The orchestration journey involves a series of steps, from the moment data is ingested to when it is finally transformed into meaningful insights.

Fivetran: Streamlining Data Ingestion

“Fivetran solves the data engineering problem of ensuring data flows effortlessly into your centralised data warehouse.”

dbt: Transforming Data with Confidence

“dbt enables you to transform your raw data into structured, organised, and reliable data.”

Dagster: Orchestrating the flow

“Dagster is experiencing an evolution, transitioning from an orchestration tool to becoming a true data control plane — a pivotal shift in the role of data orchestrators within the Modern Data Stack”

These three components — Fivetran, dbt, and Dagster — work in harmony to streamline data operations, enable confident data transformations, and orchestrate the flow of software-defined assets throughout the organisation.

How do you orchestrate Fivetran and dbt with Dagster?

Pre-requisites: you’re already using Fivetran, dbt and Dagster Cloud Serverless deployment.

Step 1: Structuring your Dagster project

When setting up your Dagster project, it’s essential to consider ease of navigation, especially for new developers joining your team. A well-organised project structure enhances the developer experience and accelerates onboarding.
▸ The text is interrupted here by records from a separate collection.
Rough figures, taken from calculations and perturbed at random.

Checked the approximate r2SCAN meta-GGA energy of the lowest-lying structure found with net charge 0 and pair distance 5.68 Å, referenced to the closest pair for the As-In pair (AsGe–InGe) in Ge and got 0.4 eV.
Density functional theory with approximate r2SCAN meta-GGA puts the energy of the lowest-lying structure found with net charge +1 and pair distance 3.73 Å, referenced to the closest pair for the N-vacancy pair (NO–VO) in anatase TiO2 (I4_1/amd) (remark: N_O–v_O(+1) is lower with its parts further apart; a level of N_O–v_O may be missing) at about 0.20 eV.
Here the 2D migration barrier in the (0 0 1) plane for diffusion of the Sn_Si-V_Si complex in 4H-SiC (2- charge state, unpaired electrons: 2) is given by approximate r2SCAN meta-GGA as 2.16 eV.
Modelling C_i diffusion in bulk 2H-WSe2 (neutral charge state) with approximate HSE06 hybrid DFT, one finds that the 2D migration barrier in the (0 0 1) plane is about 1.8 eV.
Q: What is the approximate r2SCAN with HSE06 band edges p-type SBH for CuSe2 on H-terminated diamond(110) (remark: this method failed its lab check)? A: 0.42 eV.
With approximate HSE06 hybrid DFT, the metastable trap depth E_c − E_t (-2/-3) for the B-vacancy pair (BBe–VO) in bromellite (BeO) (remark: B_Be–v_O(-3) can rearrange into a lower defect; B_Be–v_O can rearrange into a lower defect) is 1.94 eV.
As for Se for Si in the film (site 4, with 6 Ti and 1 Si as neighbours) at a contact of amorphous Ti0.50Si0.50 on Si, sample 6, the segregation energy relative to the bulk with approximate r2SCAN (VASP, unrelaxed) comes out at -2.92 eV.
Estimated pair binding energy for O_Se⁰ + Re_W⁻¹ -> (O_Se-Re_W)⁻¹ (energy released on pairing) for the O-Re pair (OSe–ReW) in 2H-WSe2 (remark: the donor level of Re_W is probably too deep) (approximate r2SCAN meta-GGA): about -0.43 eV.
Estimated E_mig for 3D diffusion for O migration by the interstitial mechanism in BAs (F-43m, zinc-blende, charge 0) (approximate HSE06 hybrid DFT): 2.01 eV.
If approximate r2SCAN (Ansatz, on VASP's structure, k points: 4) is used for B for Si in plane 4 (site 1, with 4 Si as neighbours) at a contact of amorphous Ti0.50Si0.50 on Si, sample 5, the resulting electron barrier height shift is 0.60 eV.
Approximate r2SCAN meta-GGA activation energy of diffusion for Si migration by the vacancy mechanism in Au (Fm-3m, fcc, on Au's site, paired with a vacancy of Au): 0.8 eV.
For Bi_Ge or Bi_Si at the Si0.5Ge0.5/Si(001) interface (1.69×10¹⁴ cm⁻²) (remark: the alloy is an ordered stand-in), the approximate r2SCAN meta-GGA energy with respect to the main interfacial site when replacing Si in the silicon interior is 0.0 eV.
With exchange and correlation described by approximate r2SCAN meta-GGA, the interfacial segregation energy relative to bulk GaAs for tellurium occupying the arsenic site at the boundary between the Al0.5Ga0.5As layer and the underlying GaAs(001) (0.78×10¹⁴ cm⁻²) is 0.0 eV.
At the approximate HSE06 hybrid DFT level, the metastable trap depth E_c − E_t (+8/+7) for the C-vacancy pair (CO–VO) in baddeleyite-type HfO2 (remark: C_O–v_O(+8) may not be converged) is 3.41 eV.
The approximate r2SCAN+rVV10 with HSE06 band edges value of the VBM of Ba2TiSi2O8 relative to B6As for Ba2TiSi2O8(110)/B6As(01-12) is about -2.96 eV.
The upper bound for the barrier height of long-range 3-D migration that approximate r2SCAN meta-GGA assigns to diffusion of the S_O-V_O complex in monoclinic HfO2 (neutral charge state) is about 2.77 eV.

We’ve found that structuring your project with the following format is highly effective:

  • Each folder contains a module (indicated by an __init__.py file).
  • These submodules are then imported into the top-level Dagster orchestration module.
Dagster project structure

This approach not only simplifies the project’s architecture but also ensures that developers can quickly locate and access the components they need for their tasks. It fosters a smooth onboarding experience and promotes efficient collaboration within your team.

Step 2: Managing your Fivetran assets

When integrating Fivetran into your Dagster project, you have two options: you can either load all your Fivetran assets or explicitly declare the specific assets you require. We prefer the latter approach, as it enhances governance over the assets your package syncs.
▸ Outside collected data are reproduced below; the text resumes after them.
Machine-learned estimates follow: all values approximate what the named method would give, and none is a calculation or measurement. Some random noise has been added.

The complex binding energy (sum of the two neutral formation energies minus that of the neutral pair) for a vacant Hf site paired with F at a site normally held by O at nearest-neighbour distance in HfSiO4, according to ML-predicted HSE06, is 6.4 eV.
This section concerns the Pd(111)/spinel-type MgAl2O4(001) stack with H at 0.62 monolayer coverage between the layers (remark: this method failed a lab check: a work of adhesion's change between two substrates), whose impurity-modified work of separation in ML-predicted r2SCAN+rVV10 is 0.8 J/m2.
Using ML-predicted HSE06, we find that the binding energy (energy released when two neutral defects form a neutral pair) for Ru at a site normally held by B directly beside an interstitial H atom in BN (F-43m) is about 1.0 eV.
This section concerns the 1NN complex of one P atom in place of a host S atom with the S vacancy in zinc-blende ZnS (remark: all defects neutral), whose binding energy in ML-predicted HSE06 is 2.8 eV.
For the pair binding energy for a pair of adjacent defects in monolayer WSe2 comprising C occupying one W site and Ta occupying one W site (remark: all defects neutral), the ML-predicted HSE06 value is 0.7 eV.
For the Pd_Si substitutional defect next to substitutional Sr in Si (Fd-3m), the pair binding energy (energy of the isolated neutral defects minus that of the neutral pair) at the ML-predicted HSE06 level of theory is 2.3 eV.
Result for interstitial Sc as a nearest neighbour of N substituting for O in rhombohedral LaAlO3, ML-predicted HSE06 level, binding energy (drop in energy from two distant neutral defects to one neutral pair): about 4.28 eV.
Estimated binding energy (cost of moving the two defects far apart, all species neutral) for one Ag atom in place of a host Mo atom immediately neighbouring substitutional Ag on the Mo site in monolayer MoSe2 (ML-predicted HSE06): 1.45 eV.
Estimated by a model fitted to DFT

## FeSi-type PdGa(111)/hexagonal Dy(0001) junction
ML-r2SCAN+rVV10 results
work of separation (WoS): 3.51 J m-2

## GdFeO3-type SrRuO3(010)/B1 HoS(100) junction
ML-r2SCAN+rVV10 results
work of separation (WoS): 4.39 J m-2

## face-centered cubic Pt(111)/cubic YIr2(111) junction
ML-r2SCAN+rVV10 results
work of separation (WoS): 4.67 J m-2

Calculated results with some random noise added

Calculations on the first-neighbour pair formed by the C-on-S substitution and O at a site normally held by S in bulk 2H-WS2 with approximate HSE06 (remark: C_S–O_S(0) has its parts in two layers) yield an energy lowering upon pairing, C_S(0) + O_S(0) → C_S–O_S(0) of 0.21 eV.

These notes report only estimates from a machine-learned model of what the named methods would give, not calculations or measurements. Some random noise has been added.

If you need the binding energy Eb for neutral pair from neutral constituents (isolated defects minus complex) for Sr on Ge's site next to interstitial Pd in diamond-cubic Ge (Fd-3m), ML-DFT-HSE06 gives 2.0 eV.
Density functional theory with ML-DFT-HSE06 puts the stepwise interstitial binding energy for B at an interstitial site bound to the B3V cluster in germanium (remark: all defects neutral) at 4.38 eV.
Turning to Co on Si's site next to interstitial Au in diamond cubic Si (Fd-3m), the ML-DFT-HSE06 binding energy (positive if they attract) (between neutral defects) amounts to 2.3 eV.
The short answer is that the ML-DFT-HSE06 association energy (> 0 is attractive) for neutral pair from neutral constituents for Al_Ge–Ruᵢ in α-Ge is 1.37 eV.
The ML-DFT-HSE06 result for the association energy for neutral pair from neutral constituents (positive if bound) of a Ga–Sn defect pair (Ga<sub>Si</sub>–Sn<sub>Si</sub>) in diamond cubic Si (Fd-3m) is 0.5 eV.
Within the ML-DFT-HSE06 approximation, the binding energy E_b (> 0 is attractive) for neutral defects for Na on Si's site next to Sb on Si's site in diamond cubic Si (Fd-3m) takes the value about 1.50 eV.
Surrogate-model predictions

* SiC₂N₄ (111) (Pn3̄m)/CdAs₂ (100) (I4₁22) junction: ML-predicted r²SCAN+rVV10 work of separation 1 J/m²
* Pm-3m SrMg(100) on P63/mmc NbSe2(0001): ML-predicted r²SCAN+rVV10 work of separation 2.1 J/m²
Machine-learning estimates, not calculations

Os(0001) on OsB2(210) (ruthenium diboride structure) by estimated r2SCAN+rVV10 (remark: this method has passed no lab check, and failed one on pairs that react) → work of separation 4.17 J/m²
Hf(10-11)/PrScO₃(100) stack by estimated r2SCAN+rVV10 (remark: this method failed a lab check: work of separation) → work of separation 2.4 J/m²
CoSn(10-10)/Mn₂Au(001) stack by estimated r2SCAN+rVV10 → work of separation 3.16 J/m²
Fm-3m HfN(100) on P6/mmm TiB2(10-11) by estimated r2SCAN+rVV10 → work of separation 2.65 J/m²
Ni₂B(101)/NiB(111) stack by estimated r2SCAN+rVV10 → work of separation 4.76 J/m²
Fm-3m Al(110) on Pm-3m TmTl(110) by estimated r2SCAN+rVV10 → work of separation 1.84 J/m²
MgSiN₂(100)/monoclinic HfO₂(10-1) stack by estimated r2SCAN+rVV10 → work of separation 2.42 J/m²
Zr(10-11)/Ta₅Si₃(110) stack by estimated r2SCAN+rVV10 → work of separation 4.03 J/m²
TiSi(110)/monoclinic MoO₂(10-1) stack by estimated r2SCAN+rVV10 → work of separation 2.29 J/m²
NiB(111)/AgAlS₂(101) stack by estimated r2SCAN+rVV10 (remark: this method failed a lab check: work of separation) → work of separation 1.13 J/m²
cubic La(111)/NiS(02-21) stack by estimated r2SCAN+rVV10 → work of separation 3.31 J/m²
Pm-3m NdCd(100) on I-42m Cu2CdSiTe4(001) by estimated r2SCAN+rVV10 (remark: this method failed a lab check: work of separation) → work of separation 2.15 J/m²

These calculated values have been blurred a little, so none is exact.

Applied to PdS2 on HfSSe (remark: this method failed a lab check: barrier for holes), approximate r2SCAN+rVV10 with HSE06 band edges gives the hole barrier from the lower sheet into the upper as 0.07 eV.
Evaluating the valence offset (film less substrate) for the SiC(110) [F4̄3m]/Y₂O₃(110) heterojunction with approximate r2SCAN+rVV10 with HSE06 band edges gives 2.16 eV.
Using approximate r2SCAN meta-GGA, we find that the segregation energy (from the interior of Al0.25Ga0.75As) for Fe incorporated on Al or Ga sites at the Al₀.₂₅Ga₀.₇₅As/GaAs(001) heterojunction interface (1.56 x 10^14 cm^-2) is about 0.1 eV.
With exchange and correlation described by approximate HSE06+SOC, the hole barrier from the first layer into the second for an In₀.₆₈₇₅Al₀.₁₈₇₅Ga₀.₁₂₅P/In₀.₆₈₇₅Ga₀.₃₁₂₅As₀.₅₆₂₅P₀.₄₃₇₅ heterostructure on InP(001) is about -0.22 eV.
Approximate r2SCAN meta-GGA lowest energy found relative to the nearest pair (charge +3, 4.78 Å apart) for the Hf(In)–V(O) complex in bixbyite indium(III) oxide (Ia3̄, No. 206): -0.4 eV.
The approximate r2SCAN meta-GGA data give the energy relative to the main interface site (in place of Ga, in the third atomic layer of GaN) for B incorporated on Ga or In sites at the In₀.₂₅Ga₀.₇₅N/GaN(0001) heterojunction interface (2.85 x 10^14 cm^-2) as 0.66 eV.

Every entry in this file is a machine-learned estimate of what the listed functional would return, not a calculated or measured result. Some random noise has been added.

The short answer is that the surrogate HSE06 interstitial trapping energy for the Be3V cluster in germanium with W at an interstitial site attached (remark: all defects neutral) is about 2.41 eV.
The neutral-pair binding energy (positive when the pair is more stable than its separate neutral parts) obtained with surrogate HSE06 for substitutional Br on the O site and Ni occupying one Al site on neighbouring sites in α-Al2O3 is about 2.50 eV.
The surrogate HSE06 value of the defect-pair binding energy for zircon, ZrSiO4 with interstitial vanadium sitting right next to the Mo-on-Zr substitution (remark: all defects neutral) is 5.30 eV.
Estimated segregation energy (final minus initial energy as the dopant leaves the semiconductor interior for the best interface site) for a substitutional As atom where RhSi meets Si(001) (remark: an idealized interface) (surrogate r2SCAN): about -0.46 eV.
For the overall cluster binding energy (all species neutral, positive when more stable than the fully separated parts) of the Be3SV cluster in Ge (Fd-3m), surrogate HSE06 yields 4.1 eV.
What does surrogate HSE06 give for the pair binding strength (energy by which the neutral pair lies below its separate neutral constituents) of P occupying one O site as a nearest neighbour of Bi on the O sublattice in bixbyite In2O3? about 0.22 eV.
For substitutional H on the O site and the Ru interstitial in adjacent positions in the bixbyite In2O3 lattice, surrogate HSE06 gives the neutral-pair binding energy as 1.5 eV.
The entry for the Pt(111)/ReO3(110) (rhenium trioxide structure) junction incorporating 1.3e15 B atoms per square centimetre (remark: this method has passed no lab check, and failed one on pairs that react) records the surrogate r2SCAN+rVV10 interfacial work of separation (both surfaces relaxed, impurity retained by the one that binds it more strongly) as about 1.6 J/m2.
Modelling Na(110) on B-ended rhombohedral MoB2-type MoB2(0001) with 4.2e14 atoms/cm² of Si where the two meet (remark: this method has passed no lab check, and failed one on pairs that react) with surrogate r2SCAN+rVV10, one finds that the relaxed work of adhesion is about 1.76 J/m².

To implement this approach effectively, follow these steps:

  • Add the “dagster-fivetran” package to your setup.py file
  • In your dagster project, create a dedicated file for your Fivetran assets, such as ‘dagster_orchestration/assets/fivetran_sources.py’
./dagster_orchestration/assets/fivetran_sources.py

This strategy not only provides more control over your defined assets but also simplifies the management of your Fivetran integration within your Dagster project.

Step 3: Generate Fivetran API credentials

Dagster relies on the Fivetran API to synchronise connectors seamlessly. To establish this connection, you’ll need to generate API credentials and incorporate them into your Dagster environment variables. Here’s how to do it:

  • Generate API Credentials: Visit the Fivetran API configuration page by navigating to https://fivetran.com/dashboard/user/api-config. There, you can generate the necessary API key and secret.
  • Incorporate Credentials: Once you have your API key and secret, add them to your Dagster environment variables. This integration ensures that Dagster can securely communicate with Fivetran to synchronize your connectors and data seamlessly.
Generate Fivetran API credentials

Step 4: Dagster jobs

In Dagster, jobs serve as the primary unit of execution and monitoring. The essential components of a job are its name and the asset selection to materialise.
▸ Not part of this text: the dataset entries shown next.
Machine-learning estimates, not calculations

crystal & space group & case & functional & remark & result \\
\hline
rutile SnO2 & P42/mnm & Ca on the Sn sublattice directly beside one Al atom in place of a host Sn atom & estimated HSE06 & - & binding energy for E_F pinned at mid-gap 0.1 eV \\
cubic diamond (C) & - & H_i defect and the Fe_i defect side by side & ML-estimated HSE06 & - & binding energy (positive if they attract) (Fe_i(0) + H_i(0) → Fe_i–H_i(0)) 2.69 eV \\
monoclinic HfO2 & - & As occupying one Hf site in the first coordination shell of an interstitial F atom & ML-estimated HSE06 & - & complex binding energy, As_Hf(+1) + F_i(+1) → As_Hf–F_i(+2) 0.08 eV \\
zinc-blende GaAs & - & Se at a site normally held by As and a single Cl atom replacing As side by side & ML-estimated HSE06 & - & binding energy (positive if they attract) (Cl_As(0) + Se_As(+1) → Cl_As–Se_As(+1)) 0.31 eV \\
3C-SiC & - & interstitial H atom directly beside one Cl atom in place of a host C atom & estimated HSE06 & - & charge-neutral pair binding energy 2.45 eV \\
GaSb & - & Hf_Ga–V_Ga pair, q = 0, zinc-blende & surrogate HSE06 & - & migration barrier 1.91 eV \\
zinc-blende GaP & F-43m & Mg on Ga's site next to a vacancy of P & surrogate HSE06 & - & binding energy of the -1 complex 0.8 eV \\
monoclinic ZrO2 & P21/c & Hf on Zr's site next to S on O's site & surrogate HSE06 & - & neutral binding energy -0.03 eV \\
α-Al2O3 & R-3c & P_Al substitution next to a missing O atom & ML-estimated HSE06 & shallow levels aren't counted & -1/-2 level relative to the VBM 5.95 eV \\
HfZrO4 & Pc & Cd on Hf's site next to Ga on Hf's site, an ordered alloy & surrogate HSE06 & - & neutral binding energy 0.83 eV \\
diamond cubic Si & Fd-3m, No. 227 & cobalt in an interstitial position neighboring vanadium in an interstitial position & estimated HSE06 hybrid DFT & shallow levels aren't counted & donor ionization energy (+/0) 0.39 eV \\
argutite (GeO2) & - & first-neighbour pair formed by interstitial Mn and the Se-on-O substitution & ML-estimated HSE06 & shallow levels aren't counted & +4/+3 transition level relative to the CBM (downward) 3.31 eV \\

Machine-learning estimates, not calculations

formula; functional; work of separation (WoS) [J m-2]
Ta₂C(0001) grown on VP(101̄0); estimated r2SCAN+rVV10; 3.99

Here are the steps to create a job within your Dagster project:

  • Organise your job module: Begin by organising your job module within your Dagster project. Create a dedicated file for your job module, such as ‘dagster_orchestration/jobs/__init__.py’
  • Import necessary components: In this module, import the required components and modules containing your Fivetran and dbt assets. This step ensures that your job has access to the necessary resources for execution.

It’s worth noting that these jobs provide the flexibility to update dbt or Fivetran independently. This means you can trigger updates directly from the user interface, offering you control over your data pipeline in one place (Dagster).

./dagster_orchestration/jobs/__init__.py

Step 5. Dagster Schedules

Jobs can be launched in a few different ways. A schedule is a Dagster definition that is used to execute a job at a fixed interval.

Here are the steps to create a schedule within your Dagster project:

  • Organise your schedule module: Begin by structuring your schedule module within your Dagster project. Create a dedicated file for your schedules module, such as ‘dagster_orchestration/schedules/__init__.py’
  • Import necessary components: In this module, import the required components and the module containing your jobs. This step ensures that your schedule has access to the necessary resources for execution.

It’s important to note that, in our example, we create a schedule specifically for the ‘everything’ job. However, additional schedules can be added as needed to accommodate different job execution patterns or intervals.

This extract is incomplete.